# [Try it]
Please look at the text on financial advisor fees and say what typical range it gives for the AUM percentage model.

Reading text START

How Much Does a Financial Advisor Cost at $1M–$5M?
Financial advisor fees are not standardized — the same $2M portfolio can cost $4,000/year or $20,000/year depending on the fee model. Here's what each structure actually costs in real dollars, and an interactive calculator showing the 20-year compounding impact.
The three fee structures
Investors at $1M–$5M encounter three fee structures. Each has a different cost curve and a different break-even point as your portfolio grows.
| Fee model | Typical range | At $1M | At $3M | Best for |
|---|---|---|---|---|
| AUM percentage | 0.30% – 1.25% | $3,000 – $12,500 | $9,000 – $37,500 | Ongoing portfolio management + planning |
| Flat / retainer fee | $6,000 – $25,000/yr | $6,000 – $25,000 | $6,000 – $25,000 | Planning focus; cost doesn't scale with portfolio |
| Hourly / project | $250 – $450/hr | $3,000 – $10,000 (one financial plan) |
Same | Specific questions; second-opinion review |
Sources: Kitces.com RIA fee benchmarks (survey data, 2024–2026); NAPFA fee structures; Vanguard.com (0.30% confirmed 2026); Fidelity.com (~0.50% confirmed 2026).
Fee impact calculator
Enter your portfolio value and investment horizon to see annual costs and cumulative compounding drag for each fee model.

Reading text END
Data to examine START

Q: What does PBEsol give for the (101̄0) facet of RhRu₅ (space group R32) (film thickness 5.4 Å)?
A: The calculated band gap is 0.00 eV.

Task: estimate the r²SCAN result for the (010) facet of Ru₅Cr (space group Cm) (film thickness 8.0 Å).
Answer: calculated band gap 0.00 eV

Q: What does HSEsol give for NiBaSi₂ (space group P2₁/m)?
A: The calculated band gap is 0.00 eV.

Task: estimate the HSE06 result for the (010) facet of La₃NPBi (space group P2₁/m) (film thickness 8.6 Å).
Answer: calculated band gap 0.96 eV

Task: estimate the PBEsol result for Al₂Sc₃YN₆ (space group Cm).
Answer: calculated band gap 0.37 eV

Task: estimate the PBEsol+DMFT result for SnNbCa (space group I4/mmm).
Answer: calculated band gap 0.00 eV

As measured, bulk CrSbS3 (Pnma) has a band gap of 0.9 eV (resistivity against temperature).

Data to examine END

# [Exercise answer]
0.30% – 1.25%